In episode 3 David Kossoff is a bomb maker for a corrupt US Union boss. There's even a speech at the end where the Saint praises honest union bosses. This is also the episode that introduces Hoppy, beside whom two short planks would look intelligent.
So far, too, it has been established that the Saint speaks Italian and understands enough Latin to send a coded message to a Latin professor (now State Governor), and has a wide knowledge of antiques - and that the gun he is licenced to carry in the US, is a Beretta .32.
The series also made use of several American actors (the chap at the US Embassy in Rome sounded very like Phones from Stingray, too). I'm sure this was to appeal to the American TV market.
Next up, the Saint is in Paris dealing with a plot that dates back to the French Resistance....

Sunday, 24 June 2018

Simon Templar - The Saint

We had Hay Festival at the end of May, so I didn't have time to do anything else, like posting here. The procession of Handmaids from Margaret Atwood's Handmaid's Tale, on the day she gave her talk at the Festival, was just brilliant, though!
But after that there's been all the news of children separated from their parents and locked in cages at the Mexican border with the US, and I didn't really feel like posting anything frivolous for a while.

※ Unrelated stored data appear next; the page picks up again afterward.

{"formula": "IrBaK2O4", "sg": "I-4m2, #119", "case": "ε_biax = +1% in the (001) plane", "xc": "MACE-MPA-0 (machine-learned potential)", "energy relative to the unstrained cell [meV/atom]": 1.505, "mean in-plane stress, positive in tension [GPa]": 1.296}
{"formula": "HgPt2Ca2", "sg": "Immm, #71", "case": "in the Ca2Pt2Zn lattice", "xc": "r²SCAN", "calculated band gap [eV]": 0.00}
{"formula": "L10 FeNi", "sg": "P4/mmm, #123", "experiment": "Fe0.5Ni0.5 (alloy, Fm-3m): ordered moment 2.54 μB (single crystal, for Fe, 300 K, disordered, neutron scattering)", "xc": "LDA", "density of states within about 0.2 eV of the Fermi level [states/eV per atom]": 0.711, "mean Fermi velocity [10⁵ m/s]": 4.160, "spin polarisation near the Fermi level [%]": -18.72, "largest spin moment on one atom [μB]": 2.409}
{"formula": "C2H7N3O2", "sg": "P-1, #2", "xc": "rVV10", "remark": "doubtful", "hole mass (harmonic mean over directions) [m_e]": 3.944}
{"formula": "TiSn3S7Se", "sg": "R3m", "case": "+2% uniaxial strain along [0001]", "xc": "HSE", "remark": "doubtful: the k-points may have missed a band edge, or a crossing of bands", "hole mass (harmonic mean over directions) [m_e]": 1.322}
{"formula": "Na2CdGeSe3Te", "sg": "Cm", "xc": "GW (G0W0@r2SCAN)", "calculated smallest direct gap [eV]": 2.163}
{"formula": "C4H16Cl6N2Pt", "sg": "Immm, #71", "case": "uniaxially strained by -0.8% along [100]", "xc": "r2SCAN+rVV10", "calculated smallest direct gap [eV]": 2.427}
{"formula": "NbSn4", "sg": "I-42m", "xc": "PET-OMat-S (machine-learned potential)", "shear modulus (Hill average) [GPa]": 26.99, "Young's modulus (Hill average) [GPa]": 71.08, "elastic constant C11 [GPa]": 77.53, "elastic constant C12 [GPa]": 49.27, "elastic constant C13 [GPa]": 56.87, "elastic constant C33 [GPa]": 117.6}
{"formula": "TiMn2ZnO6", "sg": "R3, #146", "xc": "r²SCAN", "volume [Å³/atom]": 10.2}
{"formula": "Ga3CuPd4La2", "sg": "P-4m2, #115", "xc": "GGA-PBEsol", "lattice constant a [Å]": 4.254, "lattice constant c [Å]": 10.37, "density [g/cm³]": 8.635, "mean distance to the nearest neighbour [Å]": 2.644}
{"formula": "VCdF6", "sg": "Fm-3m, #225", "case": "alternating spin-up and spin-down (111) planes", "xc": "r²SCAN", "remark": "doubtful: it includes the strain energy of another functional's geometry", "energy relative to the ferromagnetic start [meV per V atom]": -72.35}
{"formula": "PdZrGe2", "sg": "P4/nmm, #129", "case": "in the ZrCoGe2 lattice", "xc": "r²SCAN", "density of states within about 0.2 eV of the Fermi level [states/eV per atom]": 0.464}
{"formula": "hexalithium uranate (Li6UO6)", "sg": "R-3m, #166", "case": "(0001) in-plane biaxial strain of +3%, no out-of-plane cell relaxation", "xc": "DSH", "calculated smallest direct gap [eV]": 6.477}
{"formula": "C5FeO5", "sg": "C2/c, #15", "case": "pressurized to 2 GPa", "xc": "rVV10", "remark": "doubtful", "hole mass (harmonic mean over directions) [m_e]": 5.202}
{"formula": "Ga2Sc3N5", "sg": "I-4m2, #119", "case": "ε_biax = -2.4% in the (001) plane", "xc": "r²SCAN", "calculated smallest direct gap [eV]": 2.227}
{"formula": "Ga5FeTa", "sg": "P4/mmm, #123", "case": "ε_biax = -2.25% in the (001) plane", "xc": "rSCAN", "volume [Å³/atom]": 14.8}
{"formula": "lanthanum diselenide (LaSe2)", "sg": "Pma2, #28", "experiment": "LaSe2 (P21/c): band gap 1.06 eV (film, optical transmission)", "xc": "GGA-PBEsol", "calculated band gap [eV]": 0.00}
{"formula": "Nb3SnS5Se3", "sg": "P3m1", "xc": "rev-vdW-DF2", "density of states within about 0.4 eV of the Fermi level [states/eV per atom]": 0.512}
{"formula": "BiTeS", "sg": "C2/m", "xc": "PET-OMAD-S (machine-learned potential)", "remark": "without LO-TO splitting", "highest zone-center phonon frequency [cm-1]": 202}
{"formula": "AgMnAuAsTe4", "sg": "I-4", "xc": "BEEF-vdW", "formation energy [eV/atom]": -0.02}
{"formula": "CdMgRb2F6", "sg": "Fm-3m, #225", "xc": "SevenNet-l3i5+D3(BJ) (machine-learned potential)", "longitudinal speed of sound in a polycrystal [km/s]": 4.919, "transverse speed of sound in a polycrystal [km/s]": 2.695, "elastic Debye temperature [K]": 358.5}
{"formula": "InPd4Cu", "sg": "Cmmm, #65", "xc": "PET-OMat-S (machine-learned potential)", "lowest optical phonon at the zone centre (negative if imaginary) [cm⁻¹]": 105.2}
{"formula": "GaAl4N2P3", "sg": "R3m", "case": "-1.6% biaxial strain in the (10-10) plane", "xc": "r²SCAN", "energy relative to the unstrained cell [meV/atom]": 6.201, "mean in-plane stress, positive in tension [GPa]": -3.785}
{"formula": "CuV2O6", "sg": "P-1", "case": "-2.4% biaxial strain in the (001) plane", "experiment": "unstrained CuV2O6 (triclinic, P-1): ordered moment 0.7 μB (for Cu, 0 K, powder neutron diffraction with NMR extrapolation)", "xc": "PBEsol+U", "largest spin moment on one atom [μB]": 0.678}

Sometimes you just have to take a break from watching the news, though, and yesterday I found something that made me very happy. It's an incomplete set of DVDs of The Saint, starring Roger Moore before he went on to Bond stardom. I remember loving these as a kid, and I bought all that were left in the charity shop, hoping that they would still be fun to watch.

I watched the first one last night, and loved it.

The Talented Husband was first broadcast in 1962, and you can tell right from the start that they had a decent budget - there was location filming (a railway station, the Saint's car driving along, a small town street), and the unfortunate wife of the Talented Husband was Patricia Roc, a well known actress who co-starred with Margaret Lockwood in The Wicked Lady. The Avengers at the same time had a much more limited budget, and they were still doing the episodes mostly live, rather than on film, as the Saint was. 1962 was the year that Cathy Gale left the Avengers, so it's interesting to compare the two series.
Despite a couple of good parts for women, this episode of the Saint doesn't pass the Bechdel Test - they never actually speak to each other, but the woman insurance investigator is treated as a professional by the Saint when they join forces.
It also struck me that no-one seemed to think it was unusual to see an Italian running a British pub/hotel, where the Saint stays when he arrives in the small town of Cookham.